When he was cut off from the land of the living,

and smitten for the sin of his people, Isaiah 53:8

 

They truly died as a nation; yet, even while they were in exile, prophets reminded them of their unbreakable connection with God. Recall the vision of Ezekiel:

4 Then he said to me: Prophesy over these bones, and say to them: Dry bones, hear the word of the LORD! 5 Thus says the Lord GOD to these bones: See! I will bring spirit into you, that you may come to life. 6 I will put sinews upon you, make flesh grow over you, cover you with skin, and put spirit in you so that you may come to life and know that I am the LORD. 11 Then he said to me: Son of man, these bones are the whole house of Israel. They have been saying, “Our bones are dried up, our hope is lost, and we are cut off.” 12 Therefore, prophesy and say to them: Thus says the Lord GOD: O my people, I will open your graves and have you rise from them, and bring you back to the land of Israel. Ezekiel 37:4-6, 11-12)

Isaiah is using the device of foreign kings to tell the people not only that they have been resurrected, but why.
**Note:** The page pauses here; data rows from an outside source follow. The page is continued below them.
Sr₂NiGe₈ | ML-estimated elastic constant C44 | 24.8 GPa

ML estimates for real and hypothetical materials (not calculations):

Compound, Symmetry, Functional, B0 [GPa]
monoclinic PbCu2SiSe3Te, #12, ML-r2SCAN+rVV10, 45.4
rhombohedral LuAgO2, #166, ML-r2SCAN, 126
cubic Sr3Ga, #221, ML-r2SCAN+rVV10, 19.4
triclinic Ba3YSc3SnBi, #1, ML-r2SCAN, 28.0
tetragonal Ti4GaGe2, #140, ML-r2SCAN, 127
tetragonal Ta5Ni2, #139, ML-r2SCAN, 215
cubic MgRuNiIn, #216, ML-r2SCAN, 142
orthorhombic BaCeS3, #62, ML-r2SCAN, 55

At the ML-r2SCAN meta-GGA level, SrAsF₆ (space group No. 132) shows a hole effective mass of 8.6 mₑ.
At the ML-r2SCAN meta-GGA level, NiAgZn₆ (space group No. 123) shows a modulus of rigidity (G) of 38.2 GPa.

Ba(PF6)2 (space group Cm) / ML-r2SCAN+rVV10 / hole effective mass m$_p$*: 17.6 m_e
In$_x$Ga$_{1-x}$As (x = 0.125)/Al$_{0.0625}$Ga$_{0.9375}$P$_{0.875}$Sb$_{0.125}$ heterojunction on a (110) GaAs substrate / ML-HSE06+SOC (remark: this method failed a lab check) / VBM of In$_{0.125}$Ga$_{0.875}$As relative to Al$_{0.0625}$Ga$_{0.9375}$P$_{0.875}$Sb$_{0.125}$: 0.19 eV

According to ML-r²SCAN, the (1-12) surface of triclinic NH4SmHP3O10 in P-1, triclinic (remark: 4f levels left out) has an ionization potential of 7.36 eV.
At the ML-r²SCAN level, Nb6WBi in P4/nmm shows a bulk modulus of 111 GPa.
According to ML-r²SCAN+rVV10, Fd-3m Si(111) on I-42d CuGaSe2(101) (remark: this method failed a lab check) has a work of separation of 1.58 J/m².
According to ML-r²SCAN+rVV10, the (100) surface of orthorhombic bismuth trichloride (BiCl3) in P2_12_12_1, orthorhombic has an ionization potential of 7.87 eV.
According to ML-HSE06, the (10-1) surface of monoclinic Mg5NiO6 in C2/m, monoclinic (from the bulk band edges) has an ionization potential of 5.78 eV.
According to ML-HSE06, Fe on Ga's site in MgGa2GeN4 in I-42m (remark: further charges may be stable) has a transition level above valence band (+1/0) of 0.13 eV.
According to ML-r²SCAN, Mn3Co on amorphous HfO2 (remark: a learned potential made the glass; this method failed a lab check) has an effective work function of 4.12 eV.
At the ML-r²SCAN with hybrid band edges level, the Cd0.9Ge0.1O1.1/4H-SiC interface (remark: a learned potential made the glass; this method failed a lab check) shows an electron barrier of -1.85 eV.
At the ML-r²SCAN level, a neutral C vacancy defect in rhombohedral GdTaC2 in R-3m, rhombohedral (C-rich) shows a defect formation energy of 0.45 eV.
According to an ML model of the study of a defect (r²SCAN+rVV10, against HSE06's band edges), substitutional Mg on the Ga site in rhombohedral Ga7Te10 in R32, rhombohedral (remark: further charges may be stable) has a defect's formation energy in mid-gap, under the growth that favours it of 0.38 eV.
According to ML-r²SCAN with HSE06's shift, Si–Zr–Ti–O glass (20.7 at.% Si, 7.3 at.% Zr, 5.3 at.% Ti and 66.7 at.% O) (remark: a learned potential made the glass; this method failed a lab check) has an estimated Tauc gap of 4.75 eV.
According to ML-r²SCAN, hexagonal TaRh6Ir5 in P6/mmm, hexagonal has an estimated band gap of 0.00 eV.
Values estimated by a neural network for possibly hypothetical materials (not first-principles results)

ML-r2SCAN with HSE06 band edges run on HfPd3 deposited on GaN(000-1) (remark: this method failed a lab check) finished: electron barrier = 1.12 eV
ML-DFT-r2SCAN run on Y2Ta3TiBe2C [P-43m], (110) surface finished: adsorption energy of H by r2SCAN = -1.22 eV
ML-DFT-r2SCAN run on amorphous Si-Zr-O-N (cation ratio Si:Zr = 90:10, N/(N+O) = 0.51) (remark: a learned potential made the glass) finished: static dielectric constant = 7.6
ML-r2SCAN+rVV10 run on amorphous In47W26Si21Sn6 oxide (remark: a learned potential made the glass) finished: density = 5.85 g/cm³
ML-r2SCAN on a learned potential's paths run on LaZnCuPd [P-6, hexagonal], La interstitial migration, path: the easiest finished: migration barrier = 0.69 eV
ML-r2SCAN+rVV10 run on Bi3Pb6Te2Se7 [P-31m], (2-1-11) surface finished: surface energy = 0.39 J/m2
an ML model of a dielectric-dependent hybrid with spin–orbit coupling run on Sr0.5Pb0.5SnO3/LaYO3 on BaSnO3(001) (remark: this method failed a lab check) finished: electron barrier from the first layer into the second = 3.32 eV
ML-r2SCAN with HSE06's shift run on amorphous TiTaNbOx (Ti:Ta:Nb = 46:31:23) (remark: a learned potential made the glass; this method failed a lab check) finished: predicted Tauc gap = 4.17 eV
ML-r2SCAN+rVV10 run on Ti8As2S9 (100) [C2/m, monoclinic] finished: surface energy = 0.60 J/m2
ML-DFT-HSE06 run on TlMoO4F [C2/m, monoclinic] finished: predicted band gap = 4.16 eV
ML-DFT-r2SCAN run on Au, dilute solid solution of silicon finished: heat of solution from its element = 0.98 eV
ML-DFT-r2SCAN run on ordered In0.2Ga0.4Al0.4Sb [C2, monoclinic] finished: electronic permittivity by r2SCAN = 12.8
ML-DFT-r2SCAN run on Ru13Ge3 [Pm-3m], (110) surface finished: surface energy = 2.20 J/m2
ML-DFT-r2SCAN run on Ba2LaAuO6 [Pa-3, cubic] finished: electronic permittivity by r2SCAN = 5.14
ML-DFT-r2SCAN run on B20-type MnGe (100) finished: surface energy = 0.95 J/m2
ML-DFT-r2SCAN run on TaMn [Pm-3m, cubic], Ta–Mn exchange defect, charge: 0 finished: energy to exchange two nearby atoms = 2.81 eV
Approximate values from a learned model for materials that may not exist (not simulated directly)

Calculations on monoclinic MgBeSnSiN4 [Pc] with ML-r2SCAN meta-GGA yield an effective hole mass of 1.59 m_0.
Calculations on monoclinic Na3PbF7 [Cm] with ML-r2SCAN meta-GGA yield an effective hole mass of 10.3 m_0.
With ML-r2SCAN meta-GGA, we obtain for LiY3GeS7 [P63] an effective hole mass of 1.25 m_0.
With ML-r2SCAN meta-GGA, we obtain for monoclinic Tl2NiO6 [P2_1/c] an effective hole mass of 4.3 m_0.
Calculations on orthorhombic TcO3Cl [P2_12_12_1] with ML-r²SCAN+rVV10 yield an effective hole mass of 9.3 m_0.
Calculations on TlAgCeCl6 [P-31c] with ML-r²SCAN+rVV10 yield an effective hole mass of 2.97 m_0.
With ML-r²SCAN+rVV10, we obtain for monoclinic SrPb5Se6 [C2/m] an effective hole mass of 0.240 m_0.
With ML-r2SCAN meta-GGA, we obtain for Sr3Si3Ir2WO13 [P-3m1] an effective hole mass of 3.17 m_0.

The speaker changes in verse 10, and Isaiah is speaking for God himself.

If he gives his life as an offering for sin,

he shall see his descendants in a long life,

and the will of the LORD shall be accomplished through him. Isaiah 53:10

 

The purpose of Israel is not power, but presence: to be of God in the world and to accomplish God’s will. Isaiah famously says

 

It is too little, he says, for you to be my servant,

to raise up the tribes of Jacob,

and restore the survivors of Israel;

I will make you a light to the nations,

that my salvation may reach to the ends of the earth. (Isaiah 49:6)

 

Israel’s task is international: to bring all to the knowledge of God by living lives of righteousness. This any adult knows requires purification; although Israel was no guiltier than others because of the knowledge she has received and the task for which she is being prepared, she required punishment that was literally death and rebirth. Isaiah makes this clear at the very beginning of this section of the book:

 

 Comfort, comfort my people

      says your God.

     2    Speak tenderly to Jerusalem

      and declare to her

     that her term of service is over,

      that her iniquity has been pardoned,

     that she has received from the LORD’s hand

      double for all her sins. (40:1-2)

 

Given the events of this last summer the message of Isiah to the Church is loud, clear and painful.

 

The cover ups particularly concerning the rise of former Cardinal Mc Carrick reveal that we need revolution, not reform. This is not in doctrine or moral teaching. The change needs to be in pastoral practice and accountability in many areas. As this means a change in power, we can expect it to be bitterly fought.

 

We need to recognize what the Church is. We are not a club or self-help group. We do not exist for ourselves but for the world. Our job is not to save our souls but to be a light of the nations by bringing the good news to the poor. If we do that, we will know God here and now and live with him forever.

 

This is difficult and painful, and we will be taught how to do it by saints. In his homily last week for the newly canonized saints including Oscar Romero and Pope Paul the sixth, Pope Francis reflects this reality perfectly. The emphasis is mine, but the words are his:

 

“Let us ask for the grace always to leave things behind for love of the Lord: to leave behind wealth, the yearning for status and power, structures that are no longer adequate for proclaiming the Gospel, those weights that slow down our mission, the strings that tie us to the world. Without a leap forward in love, our life and our Church become sick from ‘complacency and self-indulgence.

“All these saints, in different contexts, put today’s word into practice in their lives, without being lukewarm, without calculation, with the passion to risk everything and to leave it all behind …. May the Lord help us to imitate their example.”